Right To Bare...Arms
Woe are the students at UMCP who were looking forward to some, err, "cinema:"
Tickets were selling fast for Saturday night's showing of a "XXX blockbuster" at the University of Maryland's student union. (Pirates! Skeletons! An orgy of belly dancers!) Then, like a douse of cold water, the state Senate stepped in. During debate yesterday over the state budget -- an exercise usually devoid of sex appeal -- a conservative senator drew his colleagues' attention to the scheduled showing of "Pirates II: Stagnetti's Revenge," a hard-core porn film, at the state's flagship university. The award-winning sequel is almost 2 1/2 hours' worth of, uh, swashbuckling.
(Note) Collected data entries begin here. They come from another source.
Orthorhombic Ag3Au3Sn2 from first principles

Ag3Au3Sn2 was derived from Ag3Sn (Pmmn) by relaxing it anew from a structure of space group Imm2, then making a 2 + 2 superlattice of Ag and Au (100) planes.

The geometry is from r2SCAN (VASP, 450 eV cutoff) under symmetry constraints. Values from PBEsol (VASP) and the machine-learned potential PET-MAD-S 1.6 follow a separate relaxation.

Computing times, on virtual CPUs of a shared Intel Xeon server
Method | k-points | One run
r2SCAN (VASP) | 6×5×3 | 3.7 min on 4 CPUs
PBEsol (VASP) | 6×5×3 | 3.6 min on 2 CPUs
v2-sregTM (VASP) | 6×5×3 | 3.1 min on 4 CPUs
PET-MAD-S 1.6 | n/a | under 1 s on 1 CPU
One run is the wall time to compute the 16-atom cell from scratch, at fixed geometry with those k-points, plus any analysis of its bands, orbitals and charges, which differs between methods.

Optical values are for the mean permittivity over polarisations, from direct transitions, broadened by 0.1 eV or more, and lack excitons, local fields and phonons. They have a k-mesh of their own (8×8×4), which can leave them a few per cent off. Free electrons have Gaussian fillings of 0.2 eV here, and an assumed damping of 0.1 eV. In tests on known metals, the reflectance of orange or red light was typically 5 points off, but up to 30 in coloured ones such as copper and gold. In tests on known crystals, the index and extinction at 193 nm were typically 0.1 off, and at times 0.6.

The crystal is orthorhombic (Pmn21). Its primitive cell in extended XYZ format, in Å:
16
Lattice="0 5.0574 0 0 0 6.4623 9.3667 0 0" pbc="T T T"
Au 0 5.054 0.027
Au 4.683 2.526 1.589
Au 6.965 3.348 6.389
Au 2.282 0.819 1.688
Au 2.401 3.348 6.389
Au 7.085 0.819 1.688
Ag 0 4.999 3.225
Ag 4.683 2.47 4.853
Ag 6.95 3.325 3.243
Ag 2.267 0.796 4.834
Ag 2.417 3.325 3.243
Ag 7.1 0.796 4.834
Sn 4.683 0.005 0.029
Sn 4.683 0.083 3.196
Sn 0 2.534 1.586
Sn 0 2.612 4.882

Formation energy (eV/atom): r2SCAN gives 0.008, PBEsol gives −0.052, PET-MAD-S 1.6 gives 0.015
Volume per atom (Å³): r2SCAN gives 19.13, PBEsol gives 18.44, PET-MAD-S 1.6 gives 19.18
Reflectance at 589 nm (%): r2SCAN gives 75.0, PBEsol gives 74.9
Refractive index at 589 nm: r2SCAN gives 1.95, PBEsol gives 1.91
Extinction coefficient at 193 nm: r2SCAN gives 1.67, PBEsol gives 1.73
Bulk modulus (GPa): PET-MAD-S 1.6 gives 84

It has no band gap in r2SCAN.

At 0 K, PET-MAD-S 1.6 finds no imaginary vibration in a supercell of 64 atoms.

The cast is full of actors whose names are registered trademarks. The film is full of special effects (to say the least). Legislators were not impressed. Sen. Andrew P. Harris (R-Baltimore County) called it "shocking" and offered a budget amendment: Any public university that allowed the screening of a triple-X film would forfeit state funding -- about $424 million next year in U-Md.'s case.An interesting proposal, considering that there were no state funds involved in putting this movie out in the Hoff Theater; it was student activities fees. So basically, some nutball state congressman wants to cuts state funding to UMCP for showing a movie the students themselves paid for. In fact, the student/student groups against the film don't even agree with Sen. Harris' tactics. Liz Ciavolino, from Feminism Without Borders: "I really don't think the state should bully us around with their budget power." Aaron Titus of the Maryland Coalition Against Pornography: "The University of Maryland should be responding to the power of ideas, not the power of the purse." Of course if Harris had bothered to do some checking, he would have learned that:
The screening would not have been the school's porn premiere. In the 1980s or '90s, Cunningham said, there was a soft-core series called "Take It Off at the Hoff." Several years ago, "Deep Throat" was shown to a sellout crowd, with few complaints. More recently, some doctoral candidates held a film series looking at ways that Elizabethan plays have been referenced in hard-core movies. They called it "Shakesporn."Oh, and the money quote goes to Titus:
"I would challenge the university to conduct a thorough inquiry into the harms of pornography."Now that's a committee that wouldn't be hard to fill (damn puns).